Problem description: Check statements (a), (b) and (c) against the text on Camellia sinensis. For each one, reply yes if it agrees with the text or no if it does not, and quote the exact words that decide it. (a) Green tea and black tea come from different plants. (b) The leaves for green tea may be used fresh. (c) Oolong tea is very lightly roasted.

Plant Collector – Camellia sinensis

Grown to harvest for tea, rather than its floral display - Camellia sinensis

Grown to harvest for tea, rather than its floral display - Camellia sinensis

Despite being one of the first camellias of the season to flower, Camellia sinensis is not grown for its floral display but as a crop. It is the tea camellia. All tea comes from the same plant. Whether it is green tea, oolong tea or black tea depends not on the plant variety but on how it is dried, fermented and roasted. The preparation of quality teas takes a skill level on a par with roasting coffee or making wine. You can, however, harvest easily for home consumption, unlike wine and coffee. Green tea is unfermented and the leaves can be used fresh or dried. Oolong tea is lightly fermented (or sweated) and very lightly roasted. Further along the line is the fully fermented and roasted black tea. For the very best quality, you only pick the three leaves of fresh growth. By picking, you encourage the plant to continue pushing out fresh growth.

Provided information:

Calculated properties

- monoclinic Ni₄CoFe (space group Pm): EAM (force field) cell volume per atom 11 Å³/atom
- tetragonal NiHf₂Si₂ (space group P4/mbm): r2SCAN meta-GGA density of states N(E) averaged over approximately EF ± 0.4 eV 0.354 states/eV per atom, polycrystalline shear modulus in the Voigt-Reuss-Hill approximation 102.1 GPa, E_Hill 255.0 GPa, elastic stiffness c11 258.4 GPa, elastic stiffness c12 113.8 GPa, elastic stiffness c13 126.5 GPa
- tetragonal Sc₅As₄S (space group I4/m), point defect P(As), 1-in-16 replacement: DFT (PBEsol) energy of substitution -0.3 eV
- HfNbO4 (space group P-421m): PBEsol+DMFT largest long-lived d-shell local moment in the paramagnetic state 0.661 Bohr magnetons, largest instantaneous d-shell magnetic moment 1.488 Bohr magnetons
- Mg2Cd2S2TeSe (space group Pm): r2SCAN meta-GGA electron effective mass m* 0.20 m_e
- tetragonal HgBa₂ (space group I4/mmm), point defect In(Hg), 1-in-9 replacement: HSE06 hybrid DFT density of states N(E) averaged over approximately EF ± 0.4 eV 0.799 states/eV per atom
- LaZrTaN3 (space group P21/m): AM05 density of states N(E) averaged over approximately EF ± 0.4 eV 0.326 states/eV per atom
- monoclinic ordered WS₀.₅Te₁.₅ (space group Pm): r²SCAN+D3(BJ) unit cell dimension a 6.138 Å, length of lattice vector b 3.407 Å, c lattice constant 14.21 Å, theoretical density 8.767 g/cm³, average nearest-neighbour interatomic distance 2.608 Å, lattice angle β of the conventional cell 94.06 deg
- rutile IrO₂, point defect Nb(Ir), 1-in-8 replacement: HSE06 hybrid DFT (remark: doubtful: it includes the strain energy of another functional's geometry) energy of substitution -6.3 eV
- rhombohedral Hg₂Cd₃S₂Se₃ (space group R3m): HSE06 hybrid DFT formation energy per atom -0.6 eV/atom
- cubic TiZrBa₂O₆ (space group Fm3̄m), point defect Cuᵢ[0], 30-atom simulation cell: HSE06 hybrid DFT (remark: doubtful: a missing or small moment may come from starting with too little spin, or none) computed maximum bandgap in the neighbourhood of the Fermi energy 2.908 eV, computed energy gap between occupied and unoccupied states 0.000 eV [observed: undoped TiZrBa2O6 (alloy, Pm-3m): band gap = 3.3 eV (diffuse reflectance)]
- ScHf2Zr4Ti (space group P4/mmm), Pb substituting for Ti, 1 in 4: SOGGA density of states N(E) averaged over approximately EF ± 0.4 eV 1.384 states/eV per atom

Reply to the exercise:
(a) No: "All tea comes from the same plant."
(b) Yes: "Green tea is unfermented and the leaves can be used fresh or dried."
(c) Yes: "Oolong tea is lightly fermented (or sweated) and very lightly roasted."